My teammate tried to start 100K workflows in a for loop and all the workflow has become zombies like in the picture, and didn;t proceed or timing out. Checking the server find errors like this, any ideas what’s going on and how do we make sure high load wont result in workflow zombie state?
Zombie:


Error:

 insertId: "9wjul5iv6bvxr2vjg"  
     jsonPayload: {
      error: "context deadline exceeded"   
      level: "error"   
      logging-call-at: "workflowHandler.go:3383"   
      msg: "Unknown error"   
      service: "frontend"   
      stacktrace: "github.com/temporalio/temporal/common/log/loggerimpl.(*loggerImpl).Error
    	/temporal/common/log/loggerimpl/logger.go:138
    github.com/temporalio/temporal/service/frontend.(*WorkflowHandler).error
    	/temporal/service/frontend/workflowHandler.go:3383
    github.com/temporalio/temporal/service/frontend.(*WorkflowHandler).StartWorkflowExecution
    	/temporal/service/frontend/workflowHandler.go:494
    github.com/temporalio/temporal/service/frontend.(*DCRedirectionHandlerImpl).StartWorkflowExecution.func2
    	/temporal/service/frontend/dcRedirectionHandler.go:1114
    github.com/temporalio/temporal/service/frontend.(*NoopRedirectionPolicy).WithNamespaceRedirect
    	/temporal/service/frontend/dcRedirectionPolicy.go:116
    github.com/temporalio/temporal/service/frontend.(*DCRedirectionHandlerImpl).StartWorkflowExecution
    	/temporal/service/frontend/dcRedirectionHandler.go:1110
    github.com/temporalio/temporal/service/frontend.(*AccessControlledWorkflowHandler).StartWorkflowExecution
    	/temporal/service/frontend/accessControlledHandler.go:702
    github.com/temporalio/temporal/service/frontend.(*WorkflowNilCheckHandler).StartWorkflowExecution
    	/temporal/service/frontend/workflowNilCheckHandler.go:112
    go.temporal.io/temporal-proto/workflowservice._WorkflowService_StartWorkflowExecution_Handler.func1
    	/go/pkg/mod/go.temporal.io/temporal-proto@v0.23.1/workflowservice/service.pb.go:1015
    github.com/temporalio/temporal/service/frontend.interceptor
    	/temporal/service/frontend/service.go:316
    go.temporal.io/temporal-proto/workflowservice._WorkflowService_StartWorkflowExecution_Handler
    	/go/pkg/mod/go.temporal.io/temporal-proto@v0.23.1/workflowservice/service.pb.go:1017
    google.golang.org/grpc.(*Server).processUnaryRPC
    	/go/pkg/mod/google.golang.org/grpc@v1.29.1/server.go:1082
    google.golang.org/grpc.(*Server).handleStream
    	/go/pkg/mod/google.golang.org/grpc@v1.29.1/server.go:1405
    google.golang.org/grpc.(*Server).serveStreams.func1.1
    	/go/pkg/mod/google.golang.org/grpc@v1.29.1/server.go:746"   
      ts: "2020-07-09T01:14:14.567Z"

It looks like you are using a local mac instance.
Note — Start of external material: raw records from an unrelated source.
First-principles data

* Ca3SbAs in Cmce: r2SCAN+rVV10 magnitude of e²qQ/h at the As site 41.7 MHz, highest As NQR frequency 22.0 MHz
* Nb2 O6 Sr1 in C2/m: r²SCAN magnitude of e²qQ/h at the Nb site 27.6 MHz, highest Nb NQR frequency 4.58 MHz
* CsLuP2Se7 in C2: r2SCAN+rVV10 magnitude of e²qQ/h at the Lu site 398 MHz, highest Lu NQR frequency 77.4 MHz, electric field gradient V<sub>zz</sub> at P 2.59 ×10²¹ V/m², η<sub>Q</sub>(P) 0.12
* Ag2 S4 Ti1 Tl2 in P4<sub>2</sub>/mcm: r2SCAN+rVV10 magnitude of e²qQ/h at the Ti site 8.58 MHz, highest Ti NQR frequency 1.84 MHz, electric field gradient V<sub>zz</sub> at S 5.20 ×10²¹ V/m², η<sub>Q</sub>(S) 0.61, magnitude of e²qQ/h at the S site 8.72 MHz, highest S NQR frequency 4.62 MHz
* MgVSi2O6 in C2/c: r2SCAN+U magnitude of e²qQ/h at the V site 5.24 MHz, highest V NQR frequency 1.12 MHz, electric field gradient V<sub>zz</sub> at Si -4.12 ×10²¹ V/m², η<sub>Q</sub>(Si) 0.39
* SrLa2GaN in P4/mmm: r2SCAN+rVV10 magnitude of e²qQ/h at the La site 149 MHz, highest La NQR frequency 31.8 MHz, electric field gradient V<sub>zz</sub> at Ga 1.52 ×10²¹ V/m², η<sub>Q</sub>(Ga) 0.00, magnitude of e²qQ/h at the Ga site 6.27 MHz, highest Ga NQR frequency 3.13 MHz
* MoNi6Cu in P4/mmm: r²SCAN magnitude of e²qQ/h at the Cu site 5.41 MHz, highest Cu NQR frequency 2.70 MHz
* Cu1 In2 P1 S2 in I-4m2: r²SCAN magnitude of e²qQ/h at the In site 74.0 MHz, highest In NQR frequency 11.3 MHz, electric field gradient V<sub>zz</sub> at P 1.30 ×10²¹ V/m², η<sub>Q</sub>(P) 0.00, electric field gradient V<sub>zz</sub> at S -6.02 ×10²¹ V/m², η<sub>Q</sub>(S) 0.96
Simulation summary

PbAl<sub>2</sub>ZrO<sub>6</sub> (P4/mmm) / DFT-PBEsol / m<sub>e</sub>*: 0.68 m_0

## CsInCdCl6 in No. 149
r²SCAN results
D_calc: 3.113 g/cm3
average distance from each atom to its closest neighbor: 2.654 angstrom
unit cell dimension a: 6.717 angstrom
lattice parameter c: 7.820 angstrom
average In-site bond length (6 nearest neighbors): 2.538 angstrom

## SrBa3Au4 in P3m1
r²SCAN results
D_calc: 6.636 g/cm3
average distance from each atom to its closest neighbor: 3.093 angstrom
unit cell dimension a: 4.842 angstrom
lattice parameter c: 15.87 angstrom
mean first-shell distance at the Ba site: 3.862 angstrom

## AlPt in No. 123
GGA-PBEsol results
D_calc: 12.87 g/cm3
average distance from each atom to its closest neighbor: 2.650 angstrom
unit cell dimension a: 3.040 angstrom
lattice parameter c: 3.102 angstrom
average Al-site bond length (12 nearest neighbors): 2.780 angstrom
observed: AlPt (P213): density = 12.8 g/cm³ (X-ray)

## BSe in F-43m
r2SCAN+rVV10 results
D_calc: 4.958 g/cm3
average distance from each atom to its closest neighbor: 2.138 angstrom
unit cell dimension a: 4.936 angstrom
shortest distance between boron and a neighbouring atom: 2.138 angstrom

| Formula | Case | Method | Remark | Result |
|---|---|---|---|---|
| amorphous In-Ga-Zn oxide (In:Ga:Zn = 3:1:2) | O atom (bonded to 3 In; 3.59 Å from the defect) at interstitial H (charge -1; as a hydroxyl; nearest metals In at 2.3 Å, In at 2.4 Å, In at 2.4 Å, In at 2.8 Å and In at 2.9 Å) | HSE06 on r2SCAN geometries | such values missed their lab check; a learned potential made the glass; it may ionize in a larger cell; metals trap two of the electrons, and in HSE06 such forms are almost never as stable as charge +1 | C_Q (e²qQ/h) of ¹⁷O 5.66 MHz |
| aqueous speciation reaction [Si(OH)4] + C2H6O2 = [Si(C2H5O2)(OH)3] + H2O | ligand, in any protonation state: ethylene glycol | r2SCAN-D4/SMD//B3LYP-D4 with no outer waters | not checked against measurements, and ωB97M-V/SMD's mean absolute error on binding constants is 8.1 log units | logarithm of the equilibrium constant (log_10 K) at 25 °C -1.7 |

It is not provisioned and configured for any load testing, only for development.

@maxim temporal server is hosted on GKE with multiple pods, and client/worker is from local mac. So you were saying this is client constraint? But shouldn’t server time out the workflow since they already being scheduled by the server?

1 Like

I believe it is a client as a workflow task is scheduled and not picked up by a worker. So if you run a worker on the same machine that starts the workflows it just might not have enough capacity to execute tasks for that many simultaneously started workflows. Also for larger-scale testing, a task queue with a single partition may be not enough. So you have to configure multiple partitions for it through the dynamic config.

But shouldn’t server time out the workflow since they already being scheduled by the server?

The configured timeout for your workflows is 87600 hours. So you have to wait that long for them to timeout.

1 Like

Got it, last time we chatted about how to pass in dynamic config values through kube yaml file, I can create another topic just for everyone’s sake on that topic.